• _SOURCE DOCUMENT_
▼

Possible widespread PHP configuration issue - security risk

Jim Ohlstein jim at ohlste.in
Fri Aug 27 19:45:04 MSD 2010


On 8/27/10 11:22 AM, Ed W wrote:
> Look, not had a lot of success raising this quietly.  The Nginx wiki has
> a number of very insecure PHP configuration suggestions. Anyone using
> these example configurations should immediately review their
> configuration and ensure that they aren't vulnerable to an upload attack
> where uploaded files might be accidentally treated as executable files
> by nginx
>
> The core of the problem is that most of the example configurations
> enable php scripts in *all* directories on the server. Coupled with
> relatively poor upload handling (in most PHP apps) and you have an
> upload attack waiting to blow up on you.
>
> Try the following:
>
> 1) PHP Uploads allows (erk...)
>
> Create a file test.php containing:
> <?php echo 'hello' ?>
>
> Try and upload this. If you can then probably turn off the server until
> you fix the issue...
>
> The attack is to construct a URL which points to the uploads directory, eg:
> http://myserver/uploads/test.php
>
>
> 2) JPG uploads allowed, and wildcard ~ .php execution allowed
>
> Create a test file test.jpg as follows:
> # echo -e "\xff\xd8\xff\xe0\n<?php echo 'hello'; ?>" > test.jpg
> # file test.jpg
> test.jpg: JPEG image data
>
> Now try and upload this test.jpg file to your server. If it succeeds
> then probably turn off the server until you fix the issue...

It doesn't work on the apps I mentioned. It simply won't upload.

But again, it is still up to individual webmasters to test and secure 
their own apps.

>
> The attack is to construct a URL which points to the uploads directory
> and then append /.php on the URL, eg
> http://myserver/uploads/test.jpg/.php
>
> Under *certain* configurations (wildcard php without a specific
> SCRIPT_URL set) this will cause the execution of test.jpg by the php
> interpreter
>
>
> The correct solution is where possible:
> - Enable PHP only on files in certain directories (if possible). Exclude
> upload dirs!
> - Specifically disable (lots of) stuff on any upload locations!!
> Remember configuration ordering in nginx puts regexp before named
> locations (order is important)
> - Use try_files and other techniques to additionally lock down uri to
> file mapping
> - Check for any Apache .htaccess files shipped with your app and
> translate to nginx config where appropriate (eg blocking certain
> locations completely)
>
> There are plenty of examples of dangerous configuration on the nginx
> wiki. eg the Wordpress initially presented configuration seems
> vulnerable, but further down that page a more secure config is presented:
> http://wiki.nginx.org/Wordpress
> The Media wiki example seems to show the same vulnerability:
> http://wiki.nginx.org/NginxMediaWiki

So stop complaining about the Wiki and fix it. The Wiki is after all a 
community project. If you have better ideas post them.

▲

• _ASSIGNMENT_
In the email about a PHP configuration security risk, what do most of the example configurations enable in all directories on the server, according to the part that begins "The core of the problem"?

• _DATA SECTION_
▼

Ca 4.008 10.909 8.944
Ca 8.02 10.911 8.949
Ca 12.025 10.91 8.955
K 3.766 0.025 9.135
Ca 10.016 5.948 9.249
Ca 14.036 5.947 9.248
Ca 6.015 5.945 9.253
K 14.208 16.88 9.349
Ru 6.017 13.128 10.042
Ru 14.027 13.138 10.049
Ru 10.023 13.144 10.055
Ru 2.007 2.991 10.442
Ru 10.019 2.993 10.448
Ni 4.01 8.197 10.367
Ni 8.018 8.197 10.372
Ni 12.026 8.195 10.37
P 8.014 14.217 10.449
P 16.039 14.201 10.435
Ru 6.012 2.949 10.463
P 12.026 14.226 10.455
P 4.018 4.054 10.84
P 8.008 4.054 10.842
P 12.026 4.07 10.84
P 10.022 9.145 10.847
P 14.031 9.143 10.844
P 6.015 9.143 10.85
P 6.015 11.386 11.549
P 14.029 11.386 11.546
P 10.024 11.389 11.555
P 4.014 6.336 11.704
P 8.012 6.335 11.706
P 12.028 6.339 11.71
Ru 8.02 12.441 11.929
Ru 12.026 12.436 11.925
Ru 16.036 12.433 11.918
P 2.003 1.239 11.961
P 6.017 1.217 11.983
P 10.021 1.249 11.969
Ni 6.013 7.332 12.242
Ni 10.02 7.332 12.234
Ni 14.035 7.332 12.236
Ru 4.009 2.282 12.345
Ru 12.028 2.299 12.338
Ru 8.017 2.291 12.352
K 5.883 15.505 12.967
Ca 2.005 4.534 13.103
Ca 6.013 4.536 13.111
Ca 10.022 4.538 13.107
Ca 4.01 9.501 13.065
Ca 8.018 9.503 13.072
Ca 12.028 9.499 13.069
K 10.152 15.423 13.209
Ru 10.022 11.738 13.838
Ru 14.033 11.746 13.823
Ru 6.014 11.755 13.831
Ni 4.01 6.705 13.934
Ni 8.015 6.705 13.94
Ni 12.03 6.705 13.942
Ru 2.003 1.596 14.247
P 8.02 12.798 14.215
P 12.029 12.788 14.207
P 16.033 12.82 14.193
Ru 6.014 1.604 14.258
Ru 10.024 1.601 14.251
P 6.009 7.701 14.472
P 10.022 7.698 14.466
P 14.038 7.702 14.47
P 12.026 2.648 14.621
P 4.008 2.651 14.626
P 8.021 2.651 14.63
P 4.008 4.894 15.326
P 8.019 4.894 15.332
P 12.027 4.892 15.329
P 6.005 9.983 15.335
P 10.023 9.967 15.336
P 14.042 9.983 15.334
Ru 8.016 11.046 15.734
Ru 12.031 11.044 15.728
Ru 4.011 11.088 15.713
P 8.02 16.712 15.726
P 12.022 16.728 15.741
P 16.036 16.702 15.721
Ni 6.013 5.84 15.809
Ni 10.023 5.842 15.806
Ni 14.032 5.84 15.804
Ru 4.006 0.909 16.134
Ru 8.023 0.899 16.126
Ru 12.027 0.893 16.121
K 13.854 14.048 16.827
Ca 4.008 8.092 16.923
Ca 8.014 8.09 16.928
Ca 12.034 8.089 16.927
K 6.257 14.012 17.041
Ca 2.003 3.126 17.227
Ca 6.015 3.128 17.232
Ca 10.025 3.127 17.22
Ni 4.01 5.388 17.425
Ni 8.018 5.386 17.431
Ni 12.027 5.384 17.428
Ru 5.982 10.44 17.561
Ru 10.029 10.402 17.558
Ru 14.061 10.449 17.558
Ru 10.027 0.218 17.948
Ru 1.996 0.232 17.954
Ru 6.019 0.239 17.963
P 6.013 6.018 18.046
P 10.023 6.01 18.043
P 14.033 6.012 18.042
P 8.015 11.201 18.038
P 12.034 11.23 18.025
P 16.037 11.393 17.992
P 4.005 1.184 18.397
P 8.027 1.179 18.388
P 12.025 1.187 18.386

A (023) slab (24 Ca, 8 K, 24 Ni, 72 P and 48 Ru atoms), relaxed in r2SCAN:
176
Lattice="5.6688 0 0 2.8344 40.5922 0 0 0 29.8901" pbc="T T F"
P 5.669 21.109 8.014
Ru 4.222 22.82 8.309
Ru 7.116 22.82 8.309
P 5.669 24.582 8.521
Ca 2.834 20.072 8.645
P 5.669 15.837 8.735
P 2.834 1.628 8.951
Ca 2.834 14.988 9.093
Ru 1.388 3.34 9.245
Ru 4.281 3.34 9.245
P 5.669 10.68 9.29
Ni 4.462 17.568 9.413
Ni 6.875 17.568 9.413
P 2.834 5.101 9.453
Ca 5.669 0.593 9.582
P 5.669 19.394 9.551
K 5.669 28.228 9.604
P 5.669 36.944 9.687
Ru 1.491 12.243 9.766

▲
▼

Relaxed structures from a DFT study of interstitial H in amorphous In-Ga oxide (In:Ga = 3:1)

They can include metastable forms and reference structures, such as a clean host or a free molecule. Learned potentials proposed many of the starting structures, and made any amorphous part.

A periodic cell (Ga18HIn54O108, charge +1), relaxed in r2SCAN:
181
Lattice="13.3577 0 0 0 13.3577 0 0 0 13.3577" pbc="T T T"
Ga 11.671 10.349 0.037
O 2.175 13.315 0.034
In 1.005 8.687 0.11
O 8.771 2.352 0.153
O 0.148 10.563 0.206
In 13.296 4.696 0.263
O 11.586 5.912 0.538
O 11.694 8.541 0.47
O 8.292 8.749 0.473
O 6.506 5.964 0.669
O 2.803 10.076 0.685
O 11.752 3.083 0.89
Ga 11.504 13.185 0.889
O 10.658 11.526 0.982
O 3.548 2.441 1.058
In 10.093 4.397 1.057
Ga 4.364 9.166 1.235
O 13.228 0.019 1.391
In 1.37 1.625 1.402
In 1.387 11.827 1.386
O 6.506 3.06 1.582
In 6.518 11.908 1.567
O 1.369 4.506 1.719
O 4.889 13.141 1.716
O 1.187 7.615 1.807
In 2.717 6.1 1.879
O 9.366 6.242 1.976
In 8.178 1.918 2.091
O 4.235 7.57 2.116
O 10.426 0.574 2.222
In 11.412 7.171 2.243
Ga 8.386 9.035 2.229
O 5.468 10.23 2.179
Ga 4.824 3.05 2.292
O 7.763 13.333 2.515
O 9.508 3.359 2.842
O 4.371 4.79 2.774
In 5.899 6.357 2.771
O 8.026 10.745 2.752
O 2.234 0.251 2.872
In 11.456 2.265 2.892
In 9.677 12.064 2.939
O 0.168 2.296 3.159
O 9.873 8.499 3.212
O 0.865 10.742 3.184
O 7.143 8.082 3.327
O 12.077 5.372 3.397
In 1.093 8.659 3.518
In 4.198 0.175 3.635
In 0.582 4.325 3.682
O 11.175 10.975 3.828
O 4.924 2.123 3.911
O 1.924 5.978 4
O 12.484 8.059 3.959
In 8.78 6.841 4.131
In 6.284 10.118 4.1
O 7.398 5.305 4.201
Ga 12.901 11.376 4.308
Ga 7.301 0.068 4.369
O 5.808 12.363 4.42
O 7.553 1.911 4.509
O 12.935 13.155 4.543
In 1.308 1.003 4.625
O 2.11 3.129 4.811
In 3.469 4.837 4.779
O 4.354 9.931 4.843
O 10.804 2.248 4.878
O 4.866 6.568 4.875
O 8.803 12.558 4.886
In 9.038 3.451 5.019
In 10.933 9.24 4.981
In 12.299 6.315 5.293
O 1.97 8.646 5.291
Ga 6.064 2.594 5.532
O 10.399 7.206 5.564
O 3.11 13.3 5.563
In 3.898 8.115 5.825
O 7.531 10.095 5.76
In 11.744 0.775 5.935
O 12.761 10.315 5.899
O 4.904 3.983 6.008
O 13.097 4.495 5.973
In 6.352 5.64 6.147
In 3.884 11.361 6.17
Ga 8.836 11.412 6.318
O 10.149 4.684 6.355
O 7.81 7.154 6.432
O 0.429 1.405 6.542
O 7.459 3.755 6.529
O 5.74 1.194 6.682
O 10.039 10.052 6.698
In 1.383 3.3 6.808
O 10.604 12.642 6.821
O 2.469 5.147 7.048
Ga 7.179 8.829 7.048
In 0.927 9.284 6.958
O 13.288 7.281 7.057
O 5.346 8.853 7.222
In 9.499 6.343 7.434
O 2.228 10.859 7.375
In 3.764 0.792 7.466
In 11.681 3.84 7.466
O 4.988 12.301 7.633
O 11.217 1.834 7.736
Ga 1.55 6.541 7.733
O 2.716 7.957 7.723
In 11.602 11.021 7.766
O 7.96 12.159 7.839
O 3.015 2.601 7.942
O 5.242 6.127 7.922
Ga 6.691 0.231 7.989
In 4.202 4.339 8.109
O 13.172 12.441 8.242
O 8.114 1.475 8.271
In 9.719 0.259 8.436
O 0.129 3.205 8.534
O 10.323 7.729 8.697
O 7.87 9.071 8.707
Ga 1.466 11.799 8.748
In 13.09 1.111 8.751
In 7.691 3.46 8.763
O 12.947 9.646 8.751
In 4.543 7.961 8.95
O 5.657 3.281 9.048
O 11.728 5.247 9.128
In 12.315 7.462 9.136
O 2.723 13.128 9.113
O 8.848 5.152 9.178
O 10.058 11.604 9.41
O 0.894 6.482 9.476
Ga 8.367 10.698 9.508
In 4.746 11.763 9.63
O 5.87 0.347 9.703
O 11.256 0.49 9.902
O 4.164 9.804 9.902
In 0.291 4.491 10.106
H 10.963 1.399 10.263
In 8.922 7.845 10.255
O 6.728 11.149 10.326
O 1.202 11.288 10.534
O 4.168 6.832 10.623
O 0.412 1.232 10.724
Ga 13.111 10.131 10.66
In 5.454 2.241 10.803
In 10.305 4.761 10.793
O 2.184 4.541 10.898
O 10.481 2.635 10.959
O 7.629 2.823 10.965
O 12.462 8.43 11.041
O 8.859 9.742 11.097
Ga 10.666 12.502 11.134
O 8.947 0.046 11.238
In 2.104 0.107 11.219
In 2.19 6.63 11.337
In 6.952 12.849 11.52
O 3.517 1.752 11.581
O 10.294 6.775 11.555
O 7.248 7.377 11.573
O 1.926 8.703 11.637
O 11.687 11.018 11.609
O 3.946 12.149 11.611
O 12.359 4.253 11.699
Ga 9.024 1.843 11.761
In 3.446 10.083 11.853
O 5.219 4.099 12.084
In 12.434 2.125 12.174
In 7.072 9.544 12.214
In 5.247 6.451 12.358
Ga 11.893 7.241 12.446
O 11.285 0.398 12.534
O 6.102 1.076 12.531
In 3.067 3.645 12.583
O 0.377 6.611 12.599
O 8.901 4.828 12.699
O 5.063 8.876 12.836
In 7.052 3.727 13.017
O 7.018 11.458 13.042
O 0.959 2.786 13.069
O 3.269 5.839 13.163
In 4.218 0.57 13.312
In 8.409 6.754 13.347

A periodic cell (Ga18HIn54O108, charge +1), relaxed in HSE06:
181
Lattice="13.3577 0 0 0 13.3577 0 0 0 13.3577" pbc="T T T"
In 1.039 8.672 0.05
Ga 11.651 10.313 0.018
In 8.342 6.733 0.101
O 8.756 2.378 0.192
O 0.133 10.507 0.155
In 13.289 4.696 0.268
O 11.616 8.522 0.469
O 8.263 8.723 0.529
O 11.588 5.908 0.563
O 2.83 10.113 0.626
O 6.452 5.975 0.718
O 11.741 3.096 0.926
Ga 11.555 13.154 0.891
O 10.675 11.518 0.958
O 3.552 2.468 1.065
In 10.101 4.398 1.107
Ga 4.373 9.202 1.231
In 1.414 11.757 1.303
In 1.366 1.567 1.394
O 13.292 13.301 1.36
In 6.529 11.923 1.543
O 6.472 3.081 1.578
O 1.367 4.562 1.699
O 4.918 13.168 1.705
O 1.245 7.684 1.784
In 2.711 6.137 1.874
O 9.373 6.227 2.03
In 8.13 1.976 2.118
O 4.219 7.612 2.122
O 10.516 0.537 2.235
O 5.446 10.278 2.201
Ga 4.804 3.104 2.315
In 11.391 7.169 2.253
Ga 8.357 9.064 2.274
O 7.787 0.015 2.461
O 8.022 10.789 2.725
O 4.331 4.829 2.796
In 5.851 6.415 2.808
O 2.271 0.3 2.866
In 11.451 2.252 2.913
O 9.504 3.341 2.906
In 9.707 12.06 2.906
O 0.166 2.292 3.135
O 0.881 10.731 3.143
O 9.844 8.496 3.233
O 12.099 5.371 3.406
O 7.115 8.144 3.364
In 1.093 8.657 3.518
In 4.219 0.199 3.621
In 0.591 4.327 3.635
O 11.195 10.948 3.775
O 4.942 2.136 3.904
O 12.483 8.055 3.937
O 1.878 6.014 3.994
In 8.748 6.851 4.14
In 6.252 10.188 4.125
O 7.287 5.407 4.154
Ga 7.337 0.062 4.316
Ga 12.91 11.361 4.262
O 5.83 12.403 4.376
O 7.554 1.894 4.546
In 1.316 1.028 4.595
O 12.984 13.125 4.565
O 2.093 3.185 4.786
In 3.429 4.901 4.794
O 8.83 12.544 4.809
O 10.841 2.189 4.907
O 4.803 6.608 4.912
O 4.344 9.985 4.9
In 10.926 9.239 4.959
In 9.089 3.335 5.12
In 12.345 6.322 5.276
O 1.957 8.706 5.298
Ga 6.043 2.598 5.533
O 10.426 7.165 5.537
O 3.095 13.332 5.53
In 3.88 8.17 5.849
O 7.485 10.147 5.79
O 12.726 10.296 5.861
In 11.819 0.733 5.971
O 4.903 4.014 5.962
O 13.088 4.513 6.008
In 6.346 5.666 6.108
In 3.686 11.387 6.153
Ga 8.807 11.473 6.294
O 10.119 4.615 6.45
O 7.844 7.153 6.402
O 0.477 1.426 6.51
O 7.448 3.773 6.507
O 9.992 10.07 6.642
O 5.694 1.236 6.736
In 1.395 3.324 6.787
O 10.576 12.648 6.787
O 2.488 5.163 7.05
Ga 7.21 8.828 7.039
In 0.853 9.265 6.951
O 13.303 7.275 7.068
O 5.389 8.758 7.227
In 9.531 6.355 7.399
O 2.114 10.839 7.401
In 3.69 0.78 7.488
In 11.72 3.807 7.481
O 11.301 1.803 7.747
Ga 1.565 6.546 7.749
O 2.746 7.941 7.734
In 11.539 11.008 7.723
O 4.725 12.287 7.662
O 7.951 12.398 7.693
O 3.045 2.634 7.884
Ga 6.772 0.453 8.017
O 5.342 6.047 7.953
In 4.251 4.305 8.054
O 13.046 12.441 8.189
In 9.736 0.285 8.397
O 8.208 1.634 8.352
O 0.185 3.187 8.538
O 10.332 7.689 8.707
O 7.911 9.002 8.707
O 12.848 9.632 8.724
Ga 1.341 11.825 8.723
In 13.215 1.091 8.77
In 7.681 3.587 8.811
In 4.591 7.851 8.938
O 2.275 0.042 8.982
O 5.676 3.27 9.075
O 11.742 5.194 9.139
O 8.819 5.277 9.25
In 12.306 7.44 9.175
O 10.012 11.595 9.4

▲

• _TASK RESULT_
PHP scripts.